**Description of the task**.
Decide whether each of these statements agrees with the text on logical queries below, answering yes or no and quoting the deciding words of the text exactly.
1. The data set that the text begins with is called mtcars.
2. The chunk options set echo to FALSE.
3. For this illustration, it will be convenient to keep categorical and continuous data together.

**Given text**.
—————

Logical queries

knitr::opts_chunk$set(
    echo = TRUE, 
    tidy.opts = list(width.cutoff = 65),
    tidy = FALSE)

set.seed(12314159)

imageDirectory <- "./images/logic"
dataDirectory <- "data"

One of the principal strengths of linked plots is the ease with which one can form complex logical queries on the data.

library(loon)

The cars of the 1974 Motor Trends magazine

Begin with a classic data set in R -- mtcars.
For the sake of illustration, some enrichment of the variables and their values will be made:

data(mtcars, package = "datasets")

mtcars$country <- c("Japan", "Japan", "Japan", "USA", "USA", "USA", "USA", 
                    "Germany", "Germany", "Germany", "Germany", "Germany", 
                    "Germany", "Germany", "USA", "USA", "USA", "Italy", 
                    "Japan", "Japan", "Japan", "USA", "USA", "USA", "USA", 
                    "Italy", "Germany", "UK", "USA", "Italy", "italy", "Sweden")
mtcars$continent <- c("Asia", "Asia", "Asia", "North America", "North America", 
                      "North America", "North America", "Europe", "Europe", 
                      "Europe", "Europe", "Europe", "Europe", "Europe",  
                      "North America", "North America", "North America", 
                      "Europe", "Asia", "Asia", "Asia", "North America", 
                      "North America", "North America", "North America", 
                      "Europe", "Europe", "Europe", "North America", 
                      "Europe", "Europe", "Europe" )
mtcars$company <- c("Mazda", "Mazda", "Nissan", "AMC", "AMC", "Chrysler", 
                    "Chrysler", "Mercedes", "Mercedes", "Mercedes", "Mercedes",
                    "Mercedes", "Mercedes", "Mercedes", "GM", "Ford", 
                    "Chrysler", "Fiat", "Honda", "Toyota", "Toyota", "Chrysler", 
                    "AMC", "GM", "GM", "Fiat", "Porsche", "Lotus", "Ford", 
                    "Ferrari", "Maserati", "Volvo")

mtcars$Engine <- factor(c("V-shaped", "Straight")[mtcars$vs +1], 
                        levels = c("V-shaped", "Straight"))
mtcars$Transmission <- factor(c("automatic", "manual")[mtcars$am +1], 
                              levels = c("automatic", "manual"))

mtcars$vs <- NULL  # These are redundant now
mtcars$am <- NULL  # 

For this illustration, it will be convenient to separate categorical from continuous data.

—————

**Exercise data**.

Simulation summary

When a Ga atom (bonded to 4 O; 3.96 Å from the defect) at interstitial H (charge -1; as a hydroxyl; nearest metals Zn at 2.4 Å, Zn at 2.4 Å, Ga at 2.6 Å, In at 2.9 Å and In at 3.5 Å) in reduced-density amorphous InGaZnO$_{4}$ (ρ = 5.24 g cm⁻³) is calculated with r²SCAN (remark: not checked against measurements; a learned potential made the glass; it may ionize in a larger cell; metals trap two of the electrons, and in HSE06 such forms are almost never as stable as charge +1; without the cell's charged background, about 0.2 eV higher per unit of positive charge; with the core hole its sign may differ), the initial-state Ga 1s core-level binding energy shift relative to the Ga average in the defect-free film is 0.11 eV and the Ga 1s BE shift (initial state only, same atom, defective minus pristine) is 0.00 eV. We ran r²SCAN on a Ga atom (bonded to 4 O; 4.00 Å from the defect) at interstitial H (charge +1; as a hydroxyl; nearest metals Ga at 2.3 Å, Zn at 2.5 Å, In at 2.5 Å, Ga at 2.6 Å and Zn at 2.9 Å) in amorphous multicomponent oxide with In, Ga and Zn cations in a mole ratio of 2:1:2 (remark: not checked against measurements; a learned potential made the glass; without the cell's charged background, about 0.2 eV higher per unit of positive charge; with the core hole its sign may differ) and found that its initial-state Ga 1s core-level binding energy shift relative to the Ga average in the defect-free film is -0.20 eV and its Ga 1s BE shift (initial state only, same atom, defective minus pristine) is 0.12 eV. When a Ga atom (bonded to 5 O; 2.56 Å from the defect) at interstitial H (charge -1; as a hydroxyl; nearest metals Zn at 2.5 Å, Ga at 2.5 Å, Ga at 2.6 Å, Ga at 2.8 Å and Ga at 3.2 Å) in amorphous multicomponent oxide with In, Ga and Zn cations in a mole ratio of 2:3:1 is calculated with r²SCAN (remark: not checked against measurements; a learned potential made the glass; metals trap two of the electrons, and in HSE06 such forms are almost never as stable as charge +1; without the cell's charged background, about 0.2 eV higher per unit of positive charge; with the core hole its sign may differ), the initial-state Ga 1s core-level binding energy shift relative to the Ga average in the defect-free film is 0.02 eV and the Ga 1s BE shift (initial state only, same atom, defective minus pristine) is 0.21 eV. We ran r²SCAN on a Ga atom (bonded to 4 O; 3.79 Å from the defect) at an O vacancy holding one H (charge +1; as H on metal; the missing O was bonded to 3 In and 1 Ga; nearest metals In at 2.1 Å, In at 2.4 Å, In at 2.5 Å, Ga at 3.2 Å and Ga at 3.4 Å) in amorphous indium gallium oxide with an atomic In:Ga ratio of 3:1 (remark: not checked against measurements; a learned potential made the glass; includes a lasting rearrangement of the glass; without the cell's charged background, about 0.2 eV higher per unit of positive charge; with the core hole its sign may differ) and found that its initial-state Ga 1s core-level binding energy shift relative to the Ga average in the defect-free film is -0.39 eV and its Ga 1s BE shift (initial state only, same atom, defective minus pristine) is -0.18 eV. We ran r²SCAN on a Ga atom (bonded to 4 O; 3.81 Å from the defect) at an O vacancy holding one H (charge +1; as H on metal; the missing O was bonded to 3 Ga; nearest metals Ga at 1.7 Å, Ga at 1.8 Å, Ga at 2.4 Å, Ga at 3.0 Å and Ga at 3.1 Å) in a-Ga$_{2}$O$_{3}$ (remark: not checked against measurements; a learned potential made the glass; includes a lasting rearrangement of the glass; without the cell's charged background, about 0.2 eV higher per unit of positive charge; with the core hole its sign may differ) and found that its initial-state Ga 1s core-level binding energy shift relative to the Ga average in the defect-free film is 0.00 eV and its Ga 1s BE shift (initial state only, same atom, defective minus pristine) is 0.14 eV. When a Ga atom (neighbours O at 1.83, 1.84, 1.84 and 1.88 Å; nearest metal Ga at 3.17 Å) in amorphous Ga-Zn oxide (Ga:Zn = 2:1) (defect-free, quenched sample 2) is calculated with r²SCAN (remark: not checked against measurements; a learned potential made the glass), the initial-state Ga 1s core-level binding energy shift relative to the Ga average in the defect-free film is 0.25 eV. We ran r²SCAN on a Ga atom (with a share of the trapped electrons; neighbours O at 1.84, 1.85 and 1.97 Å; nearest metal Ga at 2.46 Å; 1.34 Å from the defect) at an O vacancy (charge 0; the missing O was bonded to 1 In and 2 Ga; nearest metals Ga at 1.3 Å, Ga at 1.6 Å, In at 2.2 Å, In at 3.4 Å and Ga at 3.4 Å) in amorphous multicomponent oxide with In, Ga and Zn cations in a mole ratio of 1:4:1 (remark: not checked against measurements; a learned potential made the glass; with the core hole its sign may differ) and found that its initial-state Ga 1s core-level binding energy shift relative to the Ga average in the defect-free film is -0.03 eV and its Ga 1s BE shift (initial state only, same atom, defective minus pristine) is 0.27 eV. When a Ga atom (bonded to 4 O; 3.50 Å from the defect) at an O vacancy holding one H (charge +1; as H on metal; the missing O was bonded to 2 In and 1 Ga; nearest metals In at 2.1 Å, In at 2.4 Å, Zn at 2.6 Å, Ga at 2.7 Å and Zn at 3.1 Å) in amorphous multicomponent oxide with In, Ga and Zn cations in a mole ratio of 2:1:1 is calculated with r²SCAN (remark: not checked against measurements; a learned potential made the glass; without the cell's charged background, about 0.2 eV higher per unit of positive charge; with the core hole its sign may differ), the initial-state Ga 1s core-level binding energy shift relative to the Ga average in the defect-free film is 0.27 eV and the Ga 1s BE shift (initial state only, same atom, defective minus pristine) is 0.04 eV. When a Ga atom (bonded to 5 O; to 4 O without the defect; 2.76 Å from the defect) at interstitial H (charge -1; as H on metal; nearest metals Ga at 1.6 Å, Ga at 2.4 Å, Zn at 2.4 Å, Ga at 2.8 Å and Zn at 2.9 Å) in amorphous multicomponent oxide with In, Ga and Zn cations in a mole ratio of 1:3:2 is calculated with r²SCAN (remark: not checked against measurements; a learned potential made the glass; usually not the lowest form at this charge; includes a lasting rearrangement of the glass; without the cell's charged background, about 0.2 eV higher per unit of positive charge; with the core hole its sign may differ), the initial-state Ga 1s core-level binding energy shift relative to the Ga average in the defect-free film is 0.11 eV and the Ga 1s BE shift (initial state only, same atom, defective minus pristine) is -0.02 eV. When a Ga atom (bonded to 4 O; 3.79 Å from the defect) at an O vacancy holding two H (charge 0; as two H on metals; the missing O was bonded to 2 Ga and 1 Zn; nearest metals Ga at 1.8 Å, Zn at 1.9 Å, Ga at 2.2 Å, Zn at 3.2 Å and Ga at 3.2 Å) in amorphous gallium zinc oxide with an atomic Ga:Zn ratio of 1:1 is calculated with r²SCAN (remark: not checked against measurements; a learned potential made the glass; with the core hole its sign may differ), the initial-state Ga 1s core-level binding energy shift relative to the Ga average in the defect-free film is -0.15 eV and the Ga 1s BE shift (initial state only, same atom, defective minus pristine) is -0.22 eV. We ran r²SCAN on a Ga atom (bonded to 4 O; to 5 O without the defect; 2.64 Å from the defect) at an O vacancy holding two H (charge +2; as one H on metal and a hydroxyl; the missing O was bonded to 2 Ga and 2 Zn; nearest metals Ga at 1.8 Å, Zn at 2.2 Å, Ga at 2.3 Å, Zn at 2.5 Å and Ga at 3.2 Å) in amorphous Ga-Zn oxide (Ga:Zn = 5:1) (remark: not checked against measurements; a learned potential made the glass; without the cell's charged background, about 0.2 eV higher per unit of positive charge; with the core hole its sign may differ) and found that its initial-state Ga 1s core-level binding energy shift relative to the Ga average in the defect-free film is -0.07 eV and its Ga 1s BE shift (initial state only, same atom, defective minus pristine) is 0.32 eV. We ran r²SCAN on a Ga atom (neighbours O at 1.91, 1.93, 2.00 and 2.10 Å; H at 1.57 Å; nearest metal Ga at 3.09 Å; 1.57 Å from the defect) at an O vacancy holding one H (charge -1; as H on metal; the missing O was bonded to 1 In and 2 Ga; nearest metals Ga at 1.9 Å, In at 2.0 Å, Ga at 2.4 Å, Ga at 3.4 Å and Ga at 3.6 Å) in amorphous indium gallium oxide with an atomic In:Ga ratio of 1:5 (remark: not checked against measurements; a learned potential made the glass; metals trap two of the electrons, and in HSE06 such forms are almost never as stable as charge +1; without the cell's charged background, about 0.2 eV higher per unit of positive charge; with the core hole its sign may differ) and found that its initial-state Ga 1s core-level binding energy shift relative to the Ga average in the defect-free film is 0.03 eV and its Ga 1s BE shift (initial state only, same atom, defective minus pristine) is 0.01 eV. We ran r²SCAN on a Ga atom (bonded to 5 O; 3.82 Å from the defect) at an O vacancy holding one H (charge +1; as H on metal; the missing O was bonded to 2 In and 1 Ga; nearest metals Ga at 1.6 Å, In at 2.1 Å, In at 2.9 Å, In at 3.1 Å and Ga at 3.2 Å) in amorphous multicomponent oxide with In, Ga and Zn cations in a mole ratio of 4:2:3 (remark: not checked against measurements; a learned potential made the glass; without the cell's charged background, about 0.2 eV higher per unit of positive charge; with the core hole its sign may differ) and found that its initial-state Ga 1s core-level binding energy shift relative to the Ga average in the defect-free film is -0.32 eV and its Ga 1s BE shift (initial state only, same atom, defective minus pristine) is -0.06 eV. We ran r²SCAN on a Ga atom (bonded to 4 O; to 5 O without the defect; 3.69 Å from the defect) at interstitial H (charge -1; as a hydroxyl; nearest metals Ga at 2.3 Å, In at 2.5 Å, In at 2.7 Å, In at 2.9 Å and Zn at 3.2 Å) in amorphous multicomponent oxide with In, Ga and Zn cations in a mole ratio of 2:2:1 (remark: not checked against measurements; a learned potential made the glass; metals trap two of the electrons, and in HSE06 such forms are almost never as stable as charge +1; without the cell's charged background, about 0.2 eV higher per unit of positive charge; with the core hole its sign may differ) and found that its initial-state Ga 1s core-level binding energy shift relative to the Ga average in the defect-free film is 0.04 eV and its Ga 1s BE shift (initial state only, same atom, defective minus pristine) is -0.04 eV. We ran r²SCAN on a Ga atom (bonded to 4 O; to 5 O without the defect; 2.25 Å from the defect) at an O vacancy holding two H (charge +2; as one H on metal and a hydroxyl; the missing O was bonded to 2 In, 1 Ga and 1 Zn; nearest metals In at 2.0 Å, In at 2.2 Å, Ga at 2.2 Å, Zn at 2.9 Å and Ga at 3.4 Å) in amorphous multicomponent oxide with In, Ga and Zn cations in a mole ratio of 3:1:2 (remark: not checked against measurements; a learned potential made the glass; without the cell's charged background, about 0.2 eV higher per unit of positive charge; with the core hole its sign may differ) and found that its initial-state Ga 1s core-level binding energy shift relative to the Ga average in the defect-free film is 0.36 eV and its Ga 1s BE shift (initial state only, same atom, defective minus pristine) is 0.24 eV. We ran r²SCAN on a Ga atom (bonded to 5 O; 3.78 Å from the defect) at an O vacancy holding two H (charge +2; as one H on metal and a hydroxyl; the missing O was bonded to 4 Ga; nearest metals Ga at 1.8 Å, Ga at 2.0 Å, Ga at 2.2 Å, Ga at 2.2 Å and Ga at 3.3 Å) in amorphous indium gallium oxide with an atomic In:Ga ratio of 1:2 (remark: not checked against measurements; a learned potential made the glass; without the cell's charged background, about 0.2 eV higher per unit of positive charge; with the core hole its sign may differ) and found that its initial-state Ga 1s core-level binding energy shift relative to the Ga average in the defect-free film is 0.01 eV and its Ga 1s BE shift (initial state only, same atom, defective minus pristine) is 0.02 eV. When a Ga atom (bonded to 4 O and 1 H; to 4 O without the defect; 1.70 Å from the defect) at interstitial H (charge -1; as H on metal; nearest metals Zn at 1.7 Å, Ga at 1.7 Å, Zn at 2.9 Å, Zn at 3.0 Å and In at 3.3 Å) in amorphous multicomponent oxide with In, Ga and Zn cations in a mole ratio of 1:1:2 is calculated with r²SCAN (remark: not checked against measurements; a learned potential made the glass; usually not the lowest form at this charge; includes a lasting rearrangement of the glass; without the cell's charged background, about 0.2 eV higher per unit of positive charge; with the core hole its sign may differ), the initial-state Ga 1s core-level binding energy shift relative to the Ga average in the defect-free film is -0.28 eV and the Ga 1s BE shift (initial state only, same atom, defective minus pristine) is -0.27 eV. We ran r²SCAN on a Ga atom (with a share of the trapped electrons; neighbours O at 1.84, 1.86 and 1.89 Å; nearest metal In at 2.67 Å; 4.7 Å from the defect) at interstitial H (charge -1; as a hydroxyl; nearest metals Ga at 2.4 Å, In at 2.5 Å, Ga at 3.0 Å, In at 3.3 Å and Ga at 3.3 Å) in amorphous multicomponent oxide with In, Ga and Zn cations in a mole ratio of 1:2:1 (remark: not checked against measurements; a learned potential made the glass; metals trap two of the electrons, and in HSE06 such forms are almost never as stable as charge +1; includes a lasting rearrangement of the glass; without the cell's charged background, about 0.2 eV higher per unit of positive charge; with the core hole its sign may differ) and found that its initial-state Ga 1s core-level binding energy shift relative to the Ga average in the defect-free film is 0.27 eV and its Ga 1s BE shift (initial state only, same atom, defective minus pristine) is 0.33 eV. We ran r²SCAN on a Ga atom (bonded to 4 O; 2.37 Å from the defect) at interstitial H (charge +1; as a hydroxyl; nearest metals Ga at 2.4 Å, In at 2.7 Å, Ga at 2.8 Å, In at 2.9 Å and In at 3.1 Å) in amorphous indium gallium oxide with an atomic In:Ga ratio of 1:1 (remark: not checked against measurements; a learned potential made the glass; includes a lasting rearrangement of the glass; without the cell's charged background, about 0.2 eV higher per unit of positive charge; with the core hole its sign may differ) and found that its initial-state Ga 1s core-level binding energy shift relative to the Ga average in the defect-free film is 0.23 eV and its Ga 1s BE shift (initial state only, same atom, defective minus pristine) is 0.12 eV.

—————

**Solution to this exercise**.
1. Yes: "Begin with a classic data set in R -- mtcars."
2. No: "echo = TRUE"
3. No: "it will be convenient to separate categorical from continuous data"